A second truth is that we are not going to replace current network routers and switches with servers and virtual routers.  Many of those current products are simply too big.  Terabit routers have been a reality for a long time, but we don’t have much experience with terabit servers.  Virtual switches and routers clearly have to play a big role in the future, but not as 1:1 replacements.

We need to look from the blue-sky future into the deep here.  The most obvious of the network technology trends has been that of agile optics and the displacement of traditional core-router aggregation with agile optical cores.  We should expect that this trend will continue, and as it does it joins up with SDN and NFV to create that future vision.

Agile physical-layer technology lets you dumb down switching/routing because it subducts error recovery responsibility from the higher layer.  Furthermore, if you can partition users and services economically at the agile optical layer, you could build business services using pipes and virtual routers/switches.  That opens the SDN opportunity to deploy a simple forwarding tunnel over optics, with no real L2/L3 involved, and use that tunnel with virtual switching/routing on a per-user, per-application, and per-service basis.

NFV can play a role here by deploying those L2/L3 virtual elements.  Absent a connection mission like this, NFV is stuck in higher-layer functionality where it can’t easily change the cost or benefit structure of basic services.  But if we build service and application networks one-off using partitioned L1 technology, we need the higher layers to deploy.  These missions, as I’ve pointed out, are less demanding of the devices hosting the virtual routers because they’re limited in scope to a single user or service.  We’ll still need to aggregate stuff, but not nearly as much device-based switching/routing is needed.

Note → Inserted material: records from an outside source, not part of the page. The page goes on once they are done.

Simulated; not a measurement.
{"formula": "SrLa2Te4", "space_group": "I-42d", "property": "relaxed structure and formation energy", "method": {"name": "r²SCAN+rVV10", "program": "dft", "known_error": "On compounds with a large volume per atom in our tests, it missed measured formation enthalpies by 0.06 eV per atom and volumes by 1.7% on average. Its competing phases and elements may have used one too. Put on one zero, their energies agreed within 0.13 meV per atom in nine of ten, but about one magnetic run in fifty ended in another state."}, "notes": ["A learned potential took the relaxation's first steps, and DFT finished it. No distortion of lower symmetry was looked for, except any that an order of spins or orbitals brings, so the crystal may be unstable against one.", "The values with spin–orbit coupling rest on a further run, with no atom moved. All the others leave it out.", "The hull is built from a list of measured and predicted phases of these elements, in the same method. Most of those were relaxed by a learned potential and then loosely by DFT, which in a few left the potential's cell as it was.", "The formation energy is relative to fcc Sr (ferromagnetic in r²SCAN+rVV10, unlike the real metal; the moments lower that metal by about 8 meV per Sr atom), double hcp La and trigonal Te.", "Our list of phases has no other structure of this formula, so none was compared.", "The gap in r²SCAN+rVV10 is typically 20 to 30% too narrow, by our tests.", "With spin–orbit coupling a gap in r²SCAN+rVV10 is usually too narrow, so it needn't be nearer the real one than the gap without."], "values": {"formation_energy_eV_per_atom": -1.93, "energy_above_hull_meV_per_atom": 0, "cohesive_energy_eV_per_atom": 4.85, "band_gap_eV": 1.61, "gap_is_direct": true, "least_direct_gap_eV": 1.61, "density_g_per_cm3": 6.29, "volume_Å3_per_atom": 33.05, "magnetic_order": "none", "formation_energy_with_spin_orbit_eV_per_atom": -1.923, "band_gap_with_spin_orbit_eV": 1.36, "least_direct_gap_with_spin_orbit_eV": 1.36, "dimensions_of_bonding": 3, "is_polar": false, "nearest_neighbours_Å": {"La–Te": 3.25, "Sr–Te": 3.3}, "neighbours": {"Sr": "8 Te (4 at 3.30 and 4 at 3.50 Å)", "La": "8 Te (2 at 3.25, 2 at 3.28 and 4 at 3.46 Å)", "Te": "4 La (1 at 3.25, 1 at 3.28 and 2 at 3.46 Å) and 2 Sr at 3.30 and 3.50 Å"}, "lowest_mixture_of_other_formulas": [{"formula": "La2Te3", "space_group": "Pnma", "share_of_atoms": 0.714, "formation_energy_eV_per_atom": -1.885, "structure_is_by_analogy": true}, {"formula": "SrTe", "space_group": "Fm-3m", "share_of_atoms": 0.286, "formation_energy_eV_per_atom": -2.04, "structure_is_from": "the Materials Project"}], "energy_above_that_mixture_meV_per_atom": -1}, "structure": {"cell": {"a": 9.743, "c": 9.747}, "sites": [["Sr", "4a", 0, 0, 0], ["La", "8d", 0.3722, 0.25, 0.125], ["Te", "16e", 0.0759, 0.1741, 0.3049]], "relaxed_in": "r²SCAN+rVV10", "before_relaxation": {"source": "a calculated one, made by putting other elements into a structure from the Materials Project or the Crystallography Open Database and relaxing it with the learned potential PET-OMat", "space_group": "I-42d", "cell": {"a": 9.786, "c": 9.781}, "sites": [["Sr", "4a", 0, 0, 0], ["La", "8d", 0.3731, 0.25, 0.125], ["Te", "16e", 0.0766, 0.173, 0.3047]]}}, "notes_on_the_results": {"notes": ["Through its 8 Te, Sr shares faces with 8 La, edges with 4 Sr, and corners with 8 La. Through its 8 Te, La shares faces with 4 Sr and 4 La, edges with 4 La, and corners with 4 Sr and 4 La.", "The relaxed crystal is itself among the listed phases, one built by analogy.", "No moments survive from a start with parallel spins.", "The band gap is direct, at Γ. The valence bands are as high at a point near k = (0, 0, 0.22), to within 0.01 eV. Here k is in the reciprocal axes of the conventional cell."]}, "run_times": {"relaxation_and_ground_state": ["The learned potential PET-MAD, first guess at the structure, which DFT may not use (14 atoms): 14 s on 4 vCPUs (AMD EPYC).", "r²SCAN+rVV10 single point, 3 runs (14 atoms): from 16 s (16 k-points) to 33 s (5×5×5 k-mesh) on 4 vCPUs (AMD EPYC), summing to 82 s.", "r²SCAN+rVV10 relaxation (14 atoms, 3×3×3 k-mesh, 5 steps): 33 s on 4 vCPUs (AMD EPYC).", "r²SCAN+rVV10 single point with band energies (14 atoms, 3×3×3 k-mesh, bands at 42 k-points): 22 s on 16 vCPUs (AMD EPYC).", "r²SCAN+rVV10 single point with band energies, 4 runs (14 atoms, 3×3×3 k-mesh): from 26 s to 31 s (both of those: bands at 12 k-points) on 4 vCPUs (AMD EPYC), summing to 1.9 min.", "r²SCAN+rVV10+SOC single point with band energies, 2 runs (14 atoms, 16 k-points): 27 s (bands at 9 k-points) and 41 s (with a search for the band edges over many further k-points) on 16 vCPUs (AMD EPYC).", "Together these used 40 vCPU-minutes."]}}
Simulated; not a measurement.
{"formula": "BiAlSe3", "space_group": "Ama2", "property": "phonon spectrum", "method": {"name": "harmonic phonons by finite displacements in r²SCAN+rVV10", "program": "Our DFT code for the forces and phonopy 4.13 for the interpolation, with our own scripts for the force constants and sums", "known_error": "In our tests of r²SCAN, 11 of 136 crystals with a measured structure had an imaginary mode, and in 7 crystals whose lowest mode was at 20i to 73i cm⁻¹, VASP's lay within 9 cm⁻¹ of it."}, "notes": ["The force constants are from frozen waves at 6 distinct wavevectors, on a superlattice that is at least 8 Å across.", "The LO–TO splitting is from Born charges and ε∞ found by perturbation theory in our DFT code with r²SCAN.", "The optical frequencies at Γ are without the shift of the longitudinal modes.", "The zone's boundary is listed only where a wave doubles the cell.", "The dispersion's lines are in the reciprocal axes of the conventional cell, and run from Γ up to the wave that doubles the primitive cell. A point with * is interpolated, which is least sure for the lowest branches, and can make a real mode imaginary. At ζ = 0 the longitudinal modes have their shift for that direction. On a superlattice under 10 Å across, a low mode with * can be off by half or more, as one was in our test of HfVGe.", "A negative frequency is an imaginary one.", "Wavevectors q are in the reciprocal axes of the conventional cell. After ≡ comes the shortest equivalent one.", "The vibrations are calculated without spin–orbit coupling, which can shift them with such heavy atoms.", "The remaining notes are on the crystal's structure and ground state.", "Without spin–orbit coupling, the gap in r²SCAN+rVV10 of a compound of Pb, Bi or Po can be far wider than the real one, as it is in PbTe and Bi₂Te₃.", "With spin–orbit coupling a gap in r²SCAN+rVV10 is usually too narrow, so it needn't be nearer the real one than the gap without."], "caution": "Some of these results are doubtful; see the notes after them.", "values": {"has_imaginary_modes": true, "most_imaginary_frequency_cm-1": -11, "most_imaginary_at": "q = (0, 0, 1) ≡ (0, 1, 0)", "highest_frequency_cm-1": 426, "optical_frequencies_at_gamma_cm-1": [15, 32, 52, 68, 70, 73, 75, 97, 103, 108, 108, 133, 133, 137, 138, 147, 149, 179, 180, 192, 194, 275, 277, 333, 340, 396, 398], "highest_longitudinal_frequency_at_gamma_cm-1": 426, "frequencies_at_zone_boundary_cm-1": {"q = (0, 0, 1) ≡ (0, 1, 0)": [-11, -6, 18, 24, 33, 47, 62, 69, 78, 78, 95, 105, 107, 109, 132, 133, 134, 141, 147, 155, 177, 185, 194, 196, 275, 277, 339, 340, 395, 400], "q = (0, 1/2, 1/2)": [21, 24, 32, 33, 43, 50, 79, 80, 84, 86, 97, 97, 103, 105, 134, 136, 136, 136, 146, 147, 178, 183, 193, 195, 274, 275, 336, 342, 418, 422], "q = (1/2, 1/2, 1/2)": [32, 32, 56, 56, 67, 68, 79, 79, 90, 91, 103, 105, 126, 127, 132, 132, 142, 143, 158, 158, 164, 164, 199, 200, 293, 293, 326, 326, 398, 398], "q = (1/2, 0, 1) ≡ (1/2, 1, 0)": [33, 33, 47, 47, 62, 62, 101, 101, 104, 104, 113, 113, 118, 118, 134, 134, 144, 144, 151, 151, 161, 161, 198, 198, 292, 292, 318, 318, 400, 400], "q = (1/2, 0, 0)": [34, 34, 47, 47, 62, 62, 102, 102, 105, 105, 113, 113, 119, 119, 134, 134, 143, 143, 151, 151, 161, 161, 199, 199, 292, 292, 318, 318, 400, 400]}, "dispersion_cm-1": {"(ζ, 0, 0)": {"ζ = 0": [0, 0, 0, 15, 32, 52, 68, 70, 73, 84, 97, 103, 108, 122, 133, 137, 138, 147, 149, 152, 179, 180, 192, 194, 277, 300, 333, 340, 396, 398], "ζ = 1/24*": [-6, 2, 16, 18, 33, 52, 68, 70, 74, 86, 97, 103, 109, 122, 133, 137, 137, 147, 148, 153, 179, 180, 192, 194, 278, 301, 333, 340, 396, 398], "ζ = 1/4*": [28, 34, 45, 46, 53, 58, 80, 83, 93, 95, 112, 114, 121, 126, 134, 136, 140, 142, 143, 158, 167, 169, 192, 193, 301, 310, 313, 317, 396, 398], "ζ = 1/2": [33, 33, 47, 47, 62, 62, 101, 101, 104, 104, 113, 113, 118, 118, 134, 134, 144, 144, 151, 151, 161, 161, 198, 198, 292, 292, 318, 318, 400, 400]}, "(0, ζ, 0)": {"ζ = 0": [0, 0, 0, 15, 32, 52, 68, 71, 73, 75, 97, 103, 108, 108, 133, 133, 137, 138, 149, 155, 179, 182, 194, 195, 275, 277, 339, 340, 396, 399], "ζ = 1/2*": [-8, -5, 16, 17, 33, 50, 64, 70, 76, 77, 96, 104, 107, 109, 133, 133, 135, 140, 148, 155, 178, 184, 194, 196, 275, 277, 339, 340, 395, 399], "ζ = 1": [-11, -6, 18, 24, 33, 47, 62, 69, 78, 78, 95, 105, 107, 109, 132, 133, 134, 141, 147, 155, 177, 185, 194, 196, 275, 277, 339, 340, 395, 400]}, "(0, 0, ζ)": {"ζ = 0": [0, 0, 0, 15, 32, 55, 68, 70, 73, 75, 99, 103, 108, 108, 133, 133, 138, 147, 148, 164, 180, 183, 192, 198, 275, 277, 333, 342, 398, 426], "ζ = 1/2*": [20, 24, 32, 33, 43, 50, 79, 80, 84, 85, 97, 97, 103, 105, 134, 136, 136, 136, 146, 147, 178, 183, 193, 195, 274, 275, 336, 342, 418, 422], "ζ = 1": [-11, -6, 18, 24, 33, 47, 62, 69, 78, 78, 95, 105, 107, 109, 132, 133, 134, 141, 147, 155, 177, 185, 194, 196, 275, 277, 339, 340, 395, 400]}}, "density_of_states": {"bin_width_cm-1": 25, "percent_of_modes": [2, 10, 9, 12, 12, 17, 9, 8, 0, 0, 0, 5, 6, 3, 0, 3, 4], "percent_imaginary": 0.1}, "mean_frequency_cm-1": null, "zero_point_energy_meV_per_atom": null, "vibrational_entropy_J_per_K_mol_atoms": null, "isochoric_heat_capacity_J_per_K_mol_atoms": null}, "structure": {"cell": {"a": 4.016, "b": 22.27, "c": 6.526}, "sites": [["Bi", "4b", 0.25, 0.1628, 0], ["Al", "4b", 0.25, 0.3827, 0.0562], ["Se", "4b", 0.25, 0.0699, 0.7061], ["Se", "4b", 0.25, 0.286, 0.2143], ["Se", "4b", 0.25, 0.4079, 0.7059]], "relaxed_in": "r²SCAN+rVV10", "starting_structure": "a calculated one from the Alexandria database"}, "ground_state": {"method": "r²SCAN+rVV10", "program": "our DFT code", "energy_above_hull_meV_per_atom": 32, "magnetic_order": "none"}, "notes_on_the_results": {"notes": ["There are imaginary modes at 1 of the 6 wavevectors that were calculated. The lowest calculated mode is 11i cm⁻¹ at the zone-boundary point q = (0, 0, 1) ≡ (0, 1, 0). It has 52% of its kinetic energy on Se and 42% on Bi, and moves the atoms mostly along c. So the crystal would probably distort at 0 K, unless zero-point motion prevents it. Heat can make such a structure stable, which harmonic phonons can't show.", "The sums over the modes don't count as values, since they need every mode to be real. With every imaginary mode taken as a real one of the same size, the sums over the zone give a mean frequency of 156 cm⁻¹, a zero-point energy of 29.0 meV per atom, and at 298 K an entropy of 38.9 and a heat capacity of 23.4 J/(K·mol of atoms). The lowest gap in the spectrum runs from 185 to 191 cm⁻¹."]}, "run_times": {"this_property": ["Our DFT code, r²SCAN+rVV10 single point (10 atoms, 96 k-points): 31 s on 4 vCPUs (Intel Xeon).", "Our DFT code, r²SCAN+rVV10 single point, 81 runs: from 10 s (10 atoms, 96 k-points) to 33 s (20 atoms, 48 k-points) on 16 vCPUs (AMD EPYC), summing to 28 min.", "Our DFT code, r²SCAN DFPT permittivity and Born charges with their ground state (10 atoms, 60 k-points, further k-points of its own for the field's response): 22 s on 16 vCPUs (AMD EPYC).", "phonopy, phonon spectrum and thermal properties from given force constants (10 atoms): 3 s on 4 vCPUs (AMD EPYC).", "phonopy, phonon density of states from given force constants (10 atoms): 2 s on 4 vCPUs (AMD EPYC).", "phonopy, phonon dispersion from given force constants (10 atoms): 1 s on 4 vCPUs (AMD EPYC).", "Together these used 7.7 vCPU-hours."]}}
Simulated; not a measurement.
{"fragment": "SiH3SiH2SiH2", "formula": "Si3H7", "face": "IrSi(011)", "about": "Part of a network of reactions for the thermal atomic layer deposition of IrSi on itself. The slab was cut from the crystal at rev-vdW-DF2's lattice (a = 5.556, b = 3.295, c = 6.265 Å), and is 7.4 Å thick, with its lowest 50% of atoms held and Si outermost. In rev-vdW-DF2 it had the lowest surface energy, by only 1 to 3%, of 38 endings of 9 low-index faces that aren't polar, each in its smallest cell, at chemical potentials midway between those of the film's equilibria with its two neighbouring solids. In rev-vdW-DF2's tests of this slab with Cl, CO and an adatom, a finer k-mesh than the energies' moved an energy of adsorption by up to 0.03 eV (1.6%), and more held layers by 0.07 eV (4.1%), where the percentages are of those energies' mean size.", "method": "Plane-wave PAW DFT. rev-vdW-DF2 made the structures and vibrations, from starts that learned potentials proposed, and r²SCAN+rVV10, optB88-vdW and RPBE are single points on those structures. optB88-vdW is close kin to rev-vdW-DF2, so their agreement shows little, and RPBE has no dispersion, so it binds large fragments too weakly. A star marks what is adsorbed. Each fragment is alone in its cell on a clean face, where a film that grows is crowded and rough. Energies are electronic, with no zero-point energy unless they say so. The slab is Ir48Si48, with its lowest 48 atoms held, in a cell of 1.57 nm² by 25 Å, with a dipole correction. Its k-mesh is 2×2 shifted for structures and 2×2 shifted for energies, which are extrapolated from a Gaussian smearing of 0.2 eV. Each energy had a search for lower electronic states. rev-vdW-DF2's also tested for a magnet, and the other methods have spin only where it found one. Free molecules and solids were relaxed in rev-vdW-DF2 too, in cells and meshes of their own, and each method has one cutoff for them and the slab. Atoms count as bonded within 1.22 times the sum of their covalent radii plus 0.1 Å, and hollows of different stacking aren't told apart.", "search": "The learned potential PET-MAD relaxed 112 starts, which were made by docking it at random sites. It then tried 64 changes to the lowest. Another learned potential relaxed 144 more starts. DFT relaxed 4 of the proposed structures.", "known_errors": ["Against 9 binding energies of H, O and small molecules on Ru, Rh and Ir, derived from measurements, the mean absolute error was 0.33 eV (29% of the mean size) in rev-vdW-DF2, 0.49 (43%) in r²SCAN+rVV10, 0.33 (29%) in optB88-vdW and 0.29 (25%) in RPBE. In rev-vdW-DF2, all of them were too strong. RPBE's error is mostly that of NH₃ and two alkanes, which it binds too weakly or not at all. In rev-vdW-DF2, 7 differences between them of over 0.2 eV (0.61 on average) were 25% off, and 100% had the right sign. So rev-vdW-DF2 missed our pass mark (0.2 eV and 25%, with differences under 50% off and 85% right in sign). Trends between faces are barely tested. No measured case had a halogen, a precursor or a large ligand, or was on Mo or a compound.", "A random 75 early fragments were searched again, about three times as hard and from another seed. In rev-vdW-DF2 that found a state over 0.1 eV lower (3% of a mean formation energy) in 6 of them, by at most 0.8 eV. The larger ones among them had had about 50 to 65 starts on PET-MAD, where later ones have 112."], "first_starts_that_became_something_else_on_PET-MAD": {"SiH2SiH2SiH2* + H*": 13, "SiH3SiHSiH2* + H*": 7, "SiH3SiHSiH* + 2 H*": 6, "SiH3SiH2SiH* + H*": 5, "others": 8}, "formation_energy_eV": {"reaction": "3 SiH4(g) → SiH3SiH2SiH2* + 2.5 H2(g)", "rev-vdW-DF2": -2.2, "r²SCAN+rVV10": -2.51, "optB88-vdW": -2.0, "RPBE": -0.97, "range": "1.54 eV, 80% of their mean size (0.51 eV without RPBE)", "signs": "agree"}, "in_rev-vdW-DF2": {"bonded": "Si to 2 Ir; Si to 1 Ir and 1 Si; H to 1 Si", "bonds_to_the_slab_Å": {"Si1–Ir(s)": [2.33, 2.41], "Si4–Ir(s)": [2.43], "Si4–Si(s)": [2.5], "H6–Si(s)": [1.69]}, "own_bonds_Å": {"Si1–H2": 1.52, "Si1–H3": 1.5, "Si1–Si4": 2.73, "Si4–H5": 1.51, "Si4–H6": 1.68, "Si4–Si7": 2.36, "Si7–H8": 1.5, "Si7–H9": 1.5, "Si7–H10": 1.5}, "bader_charge_e": 0.69, "bader_charges_e": {"Si1": 1.99, "Si4": 1.22, "Si7": 2.02}, "work_function_eV": {"clean": 4.95, "with_it": 4.73}, "d_band_centre_of_the_bonded_atoms_when_clean_eV": -2.11, "largest_move_of_a_slab_atom_Å": 0.44, "wavenumbers_cm-1": "54 71 112 125 196 217 253 275 365 437 480 485 501 533 547 632 686 714 827 874 897 938 1223 1413 1989 2064 2076 2113 2123 2127", "structure_Å": "Si1 0.00 0.00 1.40; H2 -0.22 -1.07 2.45; H3 0.52 1.17 2.17; Si4 -2.64 -0.39 1.96; H5 -2.48 0.56 3.12; H6 -4.26 0.01 1.79; Si7 -2.88 -2.59 2.79; H8 -2.44 -2.60 4.23; H9 -2.05 -3.56 2.01; H10 -4.31 -3.00 2.72; Ir(s) 0.83 -0.61 -0.69; Ir(s) -1.78 0.40 -0.17; Si(s) -4.22 0.17 0.10"}, "doubts": ["Some of these results are doubtful; see the notes after them."], "notes_on_the_results": {"doubts": ["In DFT 1 of its 4 starts didn't stay whole, and the lowest of those became SiH2SiH2* + SiH3*, so this minimum may be a high and short-lived one, whose energy is no guide to how strongly the face binds it."]}, "run_times": ["a search for a fragment's poses with the learned potential PET-MAD (106 atoms): 821 s on 16 vCPUs (Intel Xeon).", "relaxations with a learned potential, and not DFT (106 atoms): 19 s on one shared H100.", "rev-vdW-DF2 relaxation of a slab, 5 runs (96 to 106 atoms): 55 to 291 s each on 16 vCPUs (AMD EPYC).", "rev-vdW-DF2 single point on a slab, with a search for lower electronic states, 3 runs (96 to 106 atoms): 29 to 743 s each on 16 vCPUs (AMD EPYC, Intel Xeon).", "r²SCAN+rVV10 single point on a slab, with a search for lower electronic states, 2 runs (96 to 106 atoms): 116 to 377 s each on 16 vCPUs (AMD EPYC, Intel Xeon).", "optB88-vdW single point on a slab, with a search for lower electronic states, 2 runs (96 to 106 atoms): 31 to 136 s each on 16 vCPUs (AMD EPYC, Intel Xeon).", "RPBE single point on a slab, with a search for lower electronic states, 2 runs (96 to 106 atoms): 21 to 29 s each on 16 vCPUs (AMD EPYC).", "rev-vdW-DF2 force constants of an adsorbate by finite differences in the DFT code, 2 runs (106 atoms): 1,516 to 1,663 s each on 16 vCPUs (Intel Xeon)."]}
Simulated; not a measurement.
{"formula": "BaAg2ZrS4", "space_group": "I222", "property": "Seebeck coefficient against doping and temperature", "of": {"carriers": "electrons"}, "method": {"name": "Boltzmann equation at a constant relaxation time, on r²SCAN's bands with spin–orbit coupling and without rVV10", "program": "The DFT code and BoltzTraP2 26.3.1", "known_error": "In our only tests with gaps over 1 eV in r²SCAN, on three oxides and TiCoSb, whose gaps reach 2.2 eV, it fell short of all 14 measured coefficients, typically by a third."}, "notes": ["BoltzTraP2 interpolated the bands from 150 k-points that symmetry leaves distinct, and misses further points near the edges by about 1 meV.", "Each mass is that of one parabolic band with as many electrons and the same conductivity or Seebeck coefficient.", "The values without an axis are for grains of all orientations side by side.", "While one sign of carrier conducts, the coefficient depends on how the relaxation time changes with energy, and not on its length. The second set of values has scattering in proportion to the density of states, which in doped crystals missed measurements by more, nearly always falling short, and sometimes had the wrong sign.", "The highest power factor is sought among the dopings of 10¹⁷ to 10²¹ per cm³ that give the coefficient the carriers' own sign, and leave the Fermi level within 0.5 eV of the gap.", "Doping only moves the Fermi level in the static crystal's bands, which is crude at 10²¹ per cm³. Phonon drag and polarons are left out, and whether the crystal can be so doped or so heated isn't calculated.", "The remaining notes are on the crystal's structure and ground state.", "r²SCAN+rVV10 puts Cu's and Ag's filled d levels too high, so such a compound's gap is typically 0.6 to 1.1 eV too narrow, and can close."], "caution": "Some of these results are doubtful; see the notes after them.", "structure": {"cell": {"a": 6.613, "b": 7.245, "c": 8.259}, "sites": [["Ag", "4i", 0, 0, 0.3257], ["Ba", "2b", 0.5, 0, 0], ["Zr", "2d", 0, 0.5, 0], ["S", "8k", 0.1997, 0.3009, 0.1729]], "relaxed_in": "r²SCAN+rVV10", "starting_structure": "a calculated one from the Alexandria database"}, "values": {"net_doping_per_cm3": [1e+18, 1e+19, 1e+20, 1e+21], "seebeck_coefficient_microvolt_per_K": {"300 K": [-522, -326, -148, -55], "600 K": [-629, -432, -242, -102], "900 K": [-655, -501, -308, -140]}, "seebeck_coefficient_with_scattering_by_density_of_states_microvolt_per_K": {"300 K": [-460, -266, -96, 20], "600 K": [-553, -355, -165, -8], "900 K": [-391, -414, -221, -46]}, "seebeck_coefficient_by_axis_microvolt_per_K": {"a": {"300 K": [-521, -325, -146, -39], "600 K": [-620, -422, -231, -82], "900 K": [-654, -486, -292, -122]}, "b": {"300 K": [-521, -325, -146, -50], "600 K": [-624, -426, -236, -92], "900 K": [-624, -492, -299, -129]}, "c": {"300 K": [-524, -328, -151, -74], "600 K": [-644, -447, -260, -127], "900 K": [-670, -523, -330, -161]}}, "conductivity_over_relaxation_time_1e18_per_ohm_m_s": {"300 K": [0.035, 0.35, 3.3, 21], "600 K": [0.028, 0.28, 2.6, 18], "900 K": [0.021, 0.2, 1.9, 15]}, "conductivity_over_relaxation_time_by_axis_1e18_per_ohm_m_s": {"a": {"300 K": [0.05, 0.5, 4.7, 27], "600 K": [0.038, 0.38, 3.6, 22], "900 K": [0.027, 0.26, 2.5, 17]}, "b": {"300 K": [0.02, 0.2, 1.9, 12], "600 K": [0.016, 0.16, 1.5, 9.6], "900 K": [0.012, 0.11, 1.1, 7.6]}, "c": {"300 K": [0.035, 0.34, 3.3, 25], "600 K": [0.029, 0.29, 2.8, 22], "900 K": [0.024, 0.23, 2.3, 19]}}, "undoped_seebeck_coefficient_microvolt_per_K": {"600 K": 335, "900 K": 302}, "undoped_seebeck_coefficient_with_scattering_by_density_of_states_microvolt_per_K": {"600 K": 827, "900 K": 593}, "undoped_seebeck_coefficient_by_axis_microvolt_per_K": {"a": {"600 K": 83, "900 K": 171}, "b": {"600 K": 505, "900 K": 428}, "c": {"600 K": 442, "900 K": 327}}, "undoped_conductivity_over_relaxation_time_1e18_per_ohm_m_s": {"600 K": 0.00012, "900 K": 0.0077}, "undoped_conductivity_over_relaxation_time_by_axis_1e18_per_ohm_m_s": {"a": {"600 K": 0.00012, "900 K": 0.0076}, "b": {"600 K": 8.9e-05, "900 K": 0.0059}, "c": {"600 K": 0.00015, "900 K": 0.0097}}, "undoped_carriers_of_each_sign_per_cm3": {"600 K": 1400000000000000.0, "900 K": 1e+17}, "fermi_level_above_the_conduction_band_bottom_eV": {"300 K": [-0.09, -0.03, 0.05, 0.21], "600 K": [-0.25, -0.13, 0.0, 0.18], "900 K": [-0.44, -0.26, -0.08, 0.13]}, "conductivity_mass_in_electron_masses": {"300 K": [0.81, 0.81, 0.86, 1.3], "600 K": [1.0, 1.0, 1.1, 1.6], "900 K": [1.4, 1.4, 1.5, 1.9]}, "seebeck_mass_in_electron_masses": {"300 K": [1.2, 1.3, 1.3, 1.8], "600 K": [1.4, 1.4, 1.5, 1.9], "900 K": [1.6, 1.7, 1.7, 1.8]}, "highest_power_factor_over_relaxation_time_1e10_W_per_m_K2_s": {"300 K": 7.2, "600 K": 20, "900 K": 29}, "doping_at_that_power_factor_per_cm3": {"300 K": 1e+20, "600 K": 5e+20, "900 K": 7e+20}, "seebeck_coefficient_at_that_power_factor_microvolt_per_K": {"300 K": -138, "600 K": -136, "900 K": -164}, "gap_of_these_bands_eV": 1.09}, "ground_state": {"method": "r²SCAN+rVV10", "program": "dft", "energy_above_hull_meV_per_atom": 71, "magnetic_order": "none"}, "notes_on_the_results": {"notes": ["The undoped crystal's own electrons and holes change the coefficient by 10 μV/K or more up to 10¹⁸ per cm³ at 900 K, and the second set's often at heavier doping and lower temperature too. Those values hang on the gap, and on giving electrons and holes the same relaxation time. r²SCAN usually makes a gap too narrow. HSE06 gives these bands a gap of 1.59 eV.", "The bands have a gap of 1.09 eV, against a gap of 1.10 eV without spin–orbit coupling.", "Within 0.3 eV of their bottom, the conduction bands have minima at a point near k = (0.65, 0.01, 0) (2 valleys), at Γ (one valley, 0.18 eV higher), at the zone-boundary point k = (0, 0, 1) (one valley, 0.21 eV higher) and at a point near k = (0.14, 0, 1) (2 valleys, in one spin–orbit branch, 0.28 eV higher). Here k is in the reciprocal axes of the conventional cell. Valleys with a barrier of under 15 meV between them count as one. Where the coupling parts the spins, a valley that is named for a point may lie beside it.", "The undoped values hang on the gap, and the coefficient above all on the assumption that electrons and holes have the same relaxation time. At 600 K they hold only for a perfect crystal, since a real one's defects can outnumber so few carriers. At 600 K the coefficient can be tens of μV/K off, since the sums count no state over 18 kT from the Fermi level. At 300 K the gap is too wide for the sums to give them."]}, "run_times": {"this_property": ["r²SCAN single point, 2 runs (8 atoms): 8 s (4×4×4 k-mesh) and 13 s (192 k-points) on 4 vCPUs (AMD EPYC).", "r²SCAN single point with band energies, 3 runs (8 atoms, 4×4×4 k-mesh): from 10 s (bands at 12 k-points) to 18 s (bands at 70 k-points) on 4 vCPUs (AMD EPYC), summing to 43 s.", "r²SCAN+SOC single point with band energies, 3 runs (8 atoms, 4×4×4 k-mesh): from 8 s (bands at 38 k-points) to 71 s (bands at 97 k-points) on 16 vCPUs, summing to 90 s.", "BoltzTraP2, band interpolation and Boltzmann transport (8 atoms, 12 bands, 150 irreducible k-points): 5 s on 4 vCPUs (AMD EPYC).", "BoltzTraP2, band interpolation and search for valleys (8 atoms, 12 bands, 150 irreducible k-points): 3 s on 4 vCPUs (AMD EPYC).", "Together these used 29 vCPU-minutes."]}}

A lot of virtual routing could be needed.  Every service edge for every business and every consumer would have in this model a virtual router that provided the user with the specific tunnel/service-network access they needed.  For VPNs you’d have edge virtual routers and floating internal ones that were placed to optimize traffic flows and resource usage.  It’s a different model of optimization.  Forget finding the best path among a nest of routers, you find the best path and nest routers to fit it.

The biggest problem we have with all of this isn’t carrier culture.  Vendor resistance to this approach would be even more problematic because it prevents vendors from accepting a radical change.  And underneath both the carrier and vendor resistance is human resistance.  We have generations of network mavens who have known nothing but IP or Ethernet.  They simply cannot grasp a different model.

Well, we have to make a choice.  The future of networking will be the same as the present if we insist on building future networks using current principles.  We can’t bring the sky and ocean together without making rain.